What you will do -
From the forum post below about a rogue BPM cache, list the three user actions named as slow in the sentence that begins "We were able to verify this".

Passage to read -
···
Rogue BPM Cache?

So we had an interesting situation arise today that I haven’t run into before , I am wondering if anyone has seem something similar or if there’s some rational explanation for it.

All day long our users have been bombarding us with Epicor performance issues particular AR / Cash Recepipt everything was taking “for ever”
We were able to verify this, going into a Cash Receipt group was taking upwards of 45 seconds and then just clicking around the group or selecting invoices could take minutes and even over an hour before we aborted and bailed.

I looked at the SQL Server load and it was/is nominal, same for all app servers. Regardless we recycled all the app servers to see if things would improve. (It didn’t)

I did some tracing and saw there was a huge spike on the time call for CashRec.CashRecGetInvoices

After much digging and digging we found nothing. Out of curiosity backed up live and restored it into Test and just like magic the performance issue was gone in test. That means it wasn’t a data / index issue it had to be some sort of appserver issue but we had recycled the appservers.
···
Records -
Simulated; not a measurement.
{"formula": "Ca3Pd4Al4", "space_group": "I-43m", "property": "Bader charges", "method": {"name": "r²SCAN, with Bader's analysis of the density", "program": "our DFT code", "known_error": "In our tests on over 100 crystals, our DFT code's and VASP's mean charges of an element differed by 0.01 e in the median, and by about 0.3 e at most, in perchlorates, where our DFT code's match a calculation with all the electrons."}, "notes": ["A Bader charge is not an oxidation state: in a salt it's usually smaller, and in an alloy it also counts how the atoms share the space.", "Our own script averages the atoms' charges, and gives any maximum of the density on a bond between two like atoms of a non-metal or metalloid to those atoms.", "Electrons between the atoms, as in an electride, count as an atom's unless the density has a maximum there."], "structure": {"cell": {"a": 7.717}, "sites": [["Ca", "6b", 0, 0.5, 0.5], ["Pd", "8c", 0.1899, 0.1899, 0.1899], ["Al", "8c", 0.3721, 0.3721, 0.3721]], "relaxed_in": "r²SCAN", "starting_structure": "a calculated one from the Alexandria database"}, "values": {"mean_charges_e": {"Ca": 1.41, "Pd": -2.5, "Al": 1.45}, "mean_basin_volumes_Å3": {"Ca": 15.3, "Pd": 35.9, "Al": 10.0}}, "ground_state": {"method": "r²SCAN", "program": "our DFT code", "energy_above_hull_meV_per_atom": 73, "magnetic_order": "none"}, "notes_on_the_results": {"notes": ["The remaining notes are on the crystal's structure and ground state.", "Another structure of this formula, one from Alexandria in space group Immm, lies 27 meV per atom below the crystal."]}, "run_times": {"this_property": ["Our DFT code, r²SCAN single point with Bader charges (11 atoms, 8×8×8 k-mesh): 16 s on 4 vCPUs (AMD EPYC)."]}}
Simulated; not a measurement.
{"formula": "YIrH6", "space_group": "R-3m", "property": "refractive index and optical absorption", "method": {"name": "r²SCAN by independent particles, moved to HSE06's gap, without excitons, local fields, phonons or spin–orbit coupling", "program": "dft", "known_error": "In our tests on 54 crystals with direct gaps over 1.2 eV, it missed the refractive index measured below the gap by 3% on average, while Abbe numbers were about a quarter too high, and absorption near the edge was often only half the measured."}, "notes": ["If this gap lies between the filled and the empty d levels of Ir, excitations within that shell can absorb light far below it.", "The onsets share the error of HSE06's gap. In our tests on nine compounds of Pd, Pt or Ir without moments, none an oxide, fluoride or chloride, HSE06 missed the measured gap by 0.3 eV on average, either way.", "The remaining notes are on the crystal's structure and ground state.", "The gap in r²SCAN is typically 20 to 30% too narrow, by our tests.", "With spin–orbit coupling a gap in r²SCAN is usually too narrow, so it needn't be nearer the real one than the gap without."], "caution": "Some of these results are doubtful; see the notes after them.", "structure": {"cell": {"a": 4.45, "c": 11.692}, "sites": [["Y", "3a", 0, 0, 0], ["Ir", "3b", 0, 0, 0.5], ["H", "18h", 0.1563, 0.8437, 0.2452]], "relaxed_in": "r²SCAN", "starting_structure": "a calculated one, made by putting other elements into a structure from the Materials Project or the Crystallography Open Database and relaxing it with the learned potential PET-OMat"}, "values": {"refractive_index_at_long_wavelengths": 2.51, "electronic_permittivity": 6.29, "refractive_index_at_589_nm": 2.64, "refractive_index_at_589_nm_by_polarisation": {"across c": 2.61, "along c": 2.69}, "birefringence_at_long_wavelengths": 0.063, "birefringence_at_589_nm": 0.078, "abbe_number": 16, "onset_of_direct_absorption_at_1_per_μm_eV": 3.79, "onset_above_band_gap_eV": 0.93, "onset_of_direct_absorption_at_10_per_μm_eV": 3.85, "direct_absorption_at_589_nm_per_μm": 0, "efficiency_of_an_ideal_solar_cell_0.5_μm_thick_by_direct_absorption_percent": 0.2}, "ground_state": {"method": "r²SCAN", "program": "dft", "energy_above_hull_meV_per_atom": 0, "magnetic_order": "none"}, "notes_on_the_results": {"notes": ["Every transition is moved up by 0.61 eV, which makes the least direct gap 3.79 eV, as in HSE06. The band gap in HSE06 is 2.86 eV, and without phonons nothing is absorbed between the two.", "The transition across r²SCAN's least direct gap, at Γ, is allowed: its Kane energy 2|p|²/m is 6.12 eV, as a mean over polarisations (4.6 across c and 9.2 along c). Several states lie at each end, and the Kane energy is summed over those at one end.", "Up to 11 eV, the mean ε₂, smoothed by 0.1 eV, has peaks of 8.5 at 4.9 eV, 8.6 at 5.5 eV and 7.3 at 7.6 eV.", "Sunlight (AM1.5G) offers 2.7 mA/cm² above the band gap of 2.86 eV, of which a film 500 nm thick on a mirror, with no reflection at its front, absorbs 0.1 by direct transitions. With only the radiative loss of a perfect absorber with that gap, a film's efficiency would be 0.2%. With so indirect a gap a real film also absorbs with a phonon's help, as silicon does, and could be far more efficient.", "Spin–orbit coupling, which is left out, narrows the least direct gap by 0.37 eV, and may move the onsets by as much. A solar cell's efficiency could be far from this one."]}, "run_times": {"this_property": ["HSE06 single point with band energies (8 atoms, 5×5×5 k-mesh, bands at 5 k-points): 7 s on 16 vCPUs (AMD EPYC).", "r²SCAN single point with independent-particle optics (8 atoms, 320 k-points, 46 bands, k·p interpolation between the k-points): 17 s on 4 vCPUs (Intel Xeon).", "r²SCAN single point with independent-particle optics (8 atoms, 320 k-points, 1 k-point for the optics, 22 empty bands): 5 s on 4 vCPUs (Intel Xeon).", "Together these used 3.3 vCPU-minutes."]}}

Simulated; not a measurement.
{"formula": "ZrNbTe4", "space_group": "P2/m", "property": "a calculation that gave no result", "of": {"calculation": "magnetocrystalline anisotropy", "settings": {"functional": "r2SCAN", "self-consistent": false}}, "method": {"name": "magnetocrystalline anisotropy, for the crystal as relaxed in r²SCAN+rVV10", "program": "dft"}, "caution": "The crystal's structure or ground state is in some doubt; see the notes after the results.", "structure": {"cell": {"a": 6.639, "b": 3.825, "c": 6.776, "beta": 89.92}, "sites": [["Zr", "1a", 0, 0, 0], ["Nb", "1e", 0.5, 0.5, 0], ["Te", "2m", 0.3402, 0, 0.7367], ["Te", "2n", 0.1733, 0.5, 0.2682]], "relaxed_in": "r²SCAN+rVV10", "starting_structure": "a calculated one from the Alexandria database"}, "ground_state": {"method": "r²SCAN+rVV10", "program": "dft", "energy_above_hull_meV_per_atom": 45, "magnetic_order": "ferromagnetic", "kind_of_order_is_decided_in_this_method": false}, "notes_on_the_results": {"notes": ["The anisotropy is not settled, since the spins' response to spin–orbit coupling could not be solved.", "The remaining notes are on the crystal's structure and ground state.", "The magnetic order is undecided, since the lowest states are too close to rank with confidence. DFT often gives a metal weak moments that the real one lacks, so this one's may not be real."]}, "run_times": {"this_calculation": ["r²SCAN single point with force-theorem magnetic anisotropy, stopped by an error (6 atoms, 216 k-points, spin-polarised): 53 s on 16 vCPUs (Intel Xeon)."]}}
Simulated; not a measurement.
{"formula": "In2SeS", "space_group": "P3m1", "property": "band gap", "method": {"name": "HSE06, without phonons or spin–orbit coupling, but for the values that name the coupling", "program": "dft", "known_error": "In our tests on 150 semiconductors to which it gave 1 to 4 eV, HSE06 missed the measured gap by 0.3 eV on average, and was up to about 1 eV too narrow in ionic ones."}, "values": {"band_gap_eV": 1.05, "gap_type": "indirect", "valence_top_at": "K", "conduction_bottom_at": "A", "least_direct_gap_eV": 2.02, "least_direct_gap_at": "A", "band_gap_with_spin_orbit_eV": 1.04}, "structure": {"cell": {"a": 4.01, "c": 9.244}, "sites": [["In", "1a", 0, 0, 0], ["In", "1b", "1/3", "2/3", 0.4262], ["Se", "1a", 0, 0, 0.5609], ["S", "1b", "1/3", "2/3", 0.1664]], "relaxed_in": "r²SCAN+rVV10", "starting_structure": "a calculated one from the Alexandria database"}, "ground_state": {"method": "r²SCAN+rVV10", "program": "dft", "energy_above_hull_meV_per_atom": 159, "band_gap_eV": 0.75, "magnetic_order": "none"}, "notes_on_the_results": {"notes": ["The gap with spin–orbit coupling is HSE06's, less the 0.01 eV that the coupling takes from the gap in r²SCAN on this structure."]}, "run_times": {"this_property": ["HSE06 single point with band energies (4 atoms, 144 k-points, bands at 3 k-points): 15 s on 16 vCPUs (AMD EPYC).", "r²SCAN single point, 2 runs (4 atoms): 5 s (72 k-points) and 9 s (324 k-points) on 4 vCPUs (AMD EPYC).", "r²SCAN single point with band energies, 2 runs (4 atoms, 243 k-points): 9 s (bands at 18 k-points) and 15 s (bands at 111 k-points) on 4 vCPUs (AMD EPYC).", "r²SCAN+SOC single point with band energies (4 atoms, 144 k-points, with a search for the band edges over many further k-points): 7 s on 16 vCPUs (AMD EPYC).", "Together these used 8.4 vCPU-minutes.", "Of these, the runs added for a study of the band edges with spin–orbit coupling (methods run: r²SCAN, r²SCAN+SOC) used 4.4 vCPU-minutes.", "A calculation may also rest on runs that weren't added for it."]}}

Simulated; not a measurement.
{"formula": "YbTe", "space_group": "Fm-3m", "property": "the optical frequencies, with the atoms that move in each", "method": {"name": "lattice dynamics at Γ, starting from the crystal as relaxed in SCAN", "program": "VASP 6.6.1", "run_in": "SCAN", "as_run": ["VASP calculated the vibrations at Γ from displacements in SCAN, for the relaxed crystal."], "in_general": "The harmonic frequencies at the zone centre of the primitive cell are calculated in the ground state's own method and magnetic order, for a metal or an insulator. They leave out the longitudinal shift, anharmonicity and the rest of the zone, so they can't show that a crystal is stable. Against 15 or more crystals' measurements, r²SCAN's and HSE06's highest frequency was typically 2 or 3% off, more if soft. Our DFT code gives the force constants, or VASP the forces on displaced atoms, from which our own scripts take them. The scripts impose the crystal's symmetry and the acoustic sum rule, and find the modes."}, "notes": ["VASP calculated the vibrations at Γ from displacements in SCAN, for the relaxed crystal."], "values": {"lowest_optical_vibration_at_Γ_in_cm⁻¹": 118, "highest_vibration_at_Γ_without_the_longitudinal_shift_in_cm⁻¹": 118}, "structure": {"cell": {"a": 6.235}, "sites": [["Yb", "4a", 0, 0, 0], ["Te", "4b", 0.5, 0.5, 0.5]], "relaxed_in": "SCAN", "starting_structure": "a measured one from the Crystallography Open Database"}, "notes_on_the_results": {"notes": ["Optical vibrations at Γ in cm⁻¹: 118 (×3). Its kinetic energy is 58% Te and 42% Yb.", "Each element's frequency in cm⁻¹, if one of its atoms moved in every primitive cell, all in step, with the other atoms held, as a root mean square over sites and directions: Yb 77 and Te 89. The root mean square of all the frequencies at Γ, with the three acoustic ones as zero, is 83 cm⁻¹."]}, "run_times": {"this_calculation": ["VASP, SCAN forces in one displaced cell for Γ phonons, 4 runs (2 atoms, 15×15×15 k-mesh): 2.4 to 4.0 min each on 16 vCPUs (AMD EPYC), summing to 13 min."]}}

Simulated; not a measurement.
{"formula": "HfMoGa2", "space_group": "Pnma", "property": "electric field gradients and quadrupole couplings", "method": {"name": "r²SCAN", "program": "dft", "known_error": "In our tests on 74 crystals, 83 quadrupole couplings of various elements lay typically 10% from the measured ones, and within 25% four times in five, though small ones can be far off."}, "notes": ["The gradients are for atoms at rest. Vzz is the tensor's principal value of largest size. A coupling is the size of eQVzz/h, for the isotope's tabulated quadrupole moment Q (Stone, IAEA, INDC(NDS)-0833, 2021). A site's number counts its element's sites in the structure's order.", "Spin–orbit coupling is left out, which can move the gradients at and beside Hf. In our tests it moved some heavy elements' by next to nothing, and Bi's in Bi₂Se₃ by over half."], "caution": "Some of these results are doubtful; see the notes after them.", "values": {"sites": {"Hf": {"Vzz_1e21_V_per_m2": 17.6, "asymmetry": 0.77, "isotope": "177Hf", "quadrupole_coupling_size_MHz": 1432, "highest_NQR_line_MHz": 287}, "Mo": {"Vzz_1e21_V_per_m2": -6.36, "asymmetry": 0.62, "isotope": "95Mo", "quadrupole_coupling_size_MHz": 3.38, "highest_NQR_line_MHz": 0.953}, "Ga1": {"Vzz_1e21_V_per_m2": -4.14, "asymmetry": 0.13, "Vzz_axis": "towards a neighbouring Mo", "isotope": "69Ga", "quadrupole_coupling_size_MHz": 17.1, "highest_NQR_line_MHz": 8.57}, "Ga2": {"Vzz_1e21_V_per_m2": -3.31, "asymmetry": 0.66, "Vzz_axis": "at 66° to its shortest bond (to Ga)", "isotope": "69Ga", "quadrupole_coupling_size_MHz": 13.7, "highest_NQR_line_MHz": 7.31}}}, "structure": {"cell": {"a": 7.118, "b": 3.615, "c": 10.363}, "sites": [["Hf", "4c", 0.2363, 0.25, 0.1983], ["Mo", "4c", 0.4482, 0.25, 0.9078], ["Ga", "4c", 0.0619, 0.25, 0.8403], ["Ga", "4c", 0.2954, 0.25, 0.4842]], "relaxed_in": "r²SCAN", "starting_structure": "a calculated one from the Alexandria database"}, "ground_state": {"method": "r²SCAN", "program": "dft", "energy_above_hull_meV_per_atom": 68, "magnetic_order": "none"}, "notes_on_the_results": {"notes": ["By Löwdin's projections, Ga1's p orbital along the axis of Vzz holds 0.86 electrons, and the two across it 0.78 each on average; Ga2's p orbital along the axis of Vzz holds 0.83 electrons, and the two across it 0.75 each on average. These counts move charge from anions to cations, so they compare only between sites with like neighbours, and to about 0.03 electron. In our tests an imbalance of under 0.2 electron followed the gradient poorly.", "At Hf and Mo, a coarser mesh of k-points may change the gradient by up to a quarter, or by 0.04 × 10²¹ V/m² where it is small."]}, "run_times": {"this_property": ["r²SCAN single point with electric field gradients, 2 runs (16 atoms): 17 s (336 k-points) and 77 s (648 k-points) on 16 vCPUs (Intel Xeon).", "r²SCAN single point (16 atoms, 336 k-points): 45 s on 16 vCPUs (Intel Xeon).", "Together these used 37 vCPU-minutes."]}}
···
Answer area -
- Going into a Cash Receipt group
- Clicking around the group
- Selecting invoices